Putting the characters together

Here are some test photos I took of Little Red Riding Hood and Mr. Wolf together so far, using his alcove as a back-drop. I'm pleased to say I think they work quite well together!

And I tried them with a sepia effect...like an old fashioned family photo, which I'm also happy with...

Thursday, 30 May 2013

Making Little Red Riding Hood

I finally got round to the big task of creating my human character, Miss Hood!
I put this off for a long time as it's something I've been terrified of doing, and the process has involved a lot of risks, with little time to experiment and improve. As it stands, she is almost finished. Once I have her looking in a state I'm happy with I will take a few practice photos alongside my wolf, and the scenery, to see if anything needs changing to make her look better in context.
So, I began by creating the basic shape for her body.
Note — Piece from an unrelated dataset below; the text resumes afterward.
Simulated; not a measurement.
{"formula": "Y2Ti2Si2C", "space_group": "I4/mmm", "property": "plasma frequency and Fermi velocity", "method": {"name": "r²SCAN", "program": "The DFT code and BoltzTraP2 26.3.1", "known_error": "In our tests on 28 metals, its plasma frequencies missed the measured ones by 13% in the median and were mostly too high, most of all in the magnets Fe and FeSn, at 1.7 and 2.6 times the measured."}, "notes": ["BoltzTraP2 interpolated the bands from 161 irreducible k-points. The sums over the Fermi surface are at 300 K, without spin–orbit coupling. The plasma frequency is Drude's, unscreened. All electrons are taken to have one mean free path λ, which isn't calculated. Correlations that make electrons heavier are left out.", "These are the figures of the magnetic order that is given, and can change much with that order.", "The remaining notes are on the crystal's structure and ground state.", "r²SCAN can give a metal moments that are too large, or that the real one lacks, and can choose the wrong order."], "values": {"plasma_frequency_eV": 2.13, "rms_fermi_velocity_1e5_m_per_s": 2.62, "resistivity_times_mean_free_path_1e-16_ohm_m2": 34.1, "lowest_plasma_frequency_eV": 2.08, "highest_plasma_frequency_eV": 2.22, "resistivity_times_mean_free_path_along_best_axis_1e-16_ohm_m2": 32.7, "resistivity_times_mean_free_path_along_worst_axis_1e-16_ohm_m2": 37.3, "spin_polarisation_of_current_percent": 55}, "structure": {"cell": {"a": 4.147, "c": 14.948}, "sites": [["Y", "4e", 0, 0, 0.1676], ["Ti", "4c", 0, 0.5, 0], ["Si", "4e", 0, 0, 0.3761], ["C", "2a", 0, 0, 0]], "relaxed_in": "r²SCAN", "starting_structure": "a calculated one from the Alexandria database"}, "ground_state": {"method": "r²SCAN", "program": "dft", "energy_above_hull_meV_per_atom": 5, "magnetic_order": "ferromagnetic"}, "notes_on_the_results": {"notes": ["The plasma frequency is 2.08 eV in the ab plane and 2.22 along c, with a root mean square of 2.13.", "The resistivity times λ is 32.7 × 10⁻¹⁶ Ω m² in the ab plane and 37.3 along c, with a harmonic mean of 34.1.", "The mean plasma frequency is 1.87 eV for the majority spin and 1.01 eV for the minority spin, which add in squares. In these sums the two spins have 0.34 and 0.13 states per eV and atom, with root-mean-square velocities of 2.71 and 2.37 × 10⁵ m/s. With one relaxation time, the current's spin polarisation is 55%, in favour of the majority spin."]}, "run_times": {"this_property": ["r²SCAN single point with band energies, 3 runs (7 atoms, 1,152 k-points, spin-polarised): from 14 s (bands at 161 k-points) to 23 s (bands at 320 k-points) on 16 vCPUs (Intel Xeon), summing to 56 s.", "BoltzTraP2, band interpolation and Boltzmann transport, 2 runs (7 atoms, 8 bands): 4 s (65 irreducible k-points) and 5 s (161 irreducible k-points) on 4 vCPUs (AMD EPYC).", "Together these used 16 vCPU-minutes."]}}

Instead of using wire alone, like the 'skeleton' of my wolf, I used part of an egg box to speed up the process, and avoid how fiddly using wire at such a tiny scale would be.
The focus at this point was mostly on the strength of the legs, and the shape and support of the feet so that the figure can stand easily...
Then I started making her clothes, and made sure her size was appropriate next to the wolf. I'm happy that she looks tiny and vulnerable next to him.
Next it was time to strengthen the body...
I made the decision to use mod roc because I wanted to add weight to the figure, and I also knew it would be possible to improve the shape quite easily with this material (i.e. building up curves slightly on the bottom and chest, and pulling in the waist while the egg box cardboard was dampened). I avoided placing mod roc over areas I want to be mobile, so the legs are still able to bend at the knee, and the arms will be constructed with a more flexible covering over the wire.
I was still very worried about how I was going to do the face! At such a small scale, it would be a challenge no matter what method I used. I considered building up the basic shape of the nose and cheeks with wire, then working over it in mod roc or paper mache, but it seemed too fiddly and with unpredictable results. It was time to try something new: plasticine! I made a trip to Fred Aldous to browse their selection of modelling clays. There were so many different kinds, I didn't know which one to pick; after a long time I settled on a small pack of skin coloured Staedtler 'Fimo soft' modelling clay.
This was my first time using this material in my illustration work, and I had very little confidence when approaching the face construction. It felt impossible at first; I was just squashing the clay into the hollow gap I'd left and hoping it would somehow shape into an adorable character. I was unsure if I'd be able to achieve a realistic style, or whether I should deliberately simplify her features. I attempted the former with a picture of a girl's profile silhoette as reference.
[Girl's profile silhoette by Darren Whittingham]
This basic picture really helped with shaping. I added clay to the top of the head and managed to mould the nose and chin (quite well for a first try I think!) I tried to do this quickly-I thought if I spent too much time messing around with the face shape I might spoil it and frustrate myself trying to make it perfect.
She was ready for the oven! I baked the figure at roughly 100 degrees c for 30 minutes. It was hard to find information on whether it was safe to bake mod roc, so I kept rushing to the oven nervously to check it hadn't cracked, but thankfully it came out fine! And the plasticine was solid and ready to paint.
The colour of the plasticine seemed a bit too dark for how I wanted the complexion, so I mixed a paler colour from acrylic paint for her head and shoulders.
The hardest part was tentatively painting the features of the face. I kept having to wipe off the paint and going over it again, but I'm pleased with how she looked at the end of the day.
Once she has arms and hands to hold her basket full of grandma goodies, I'll be almost ready!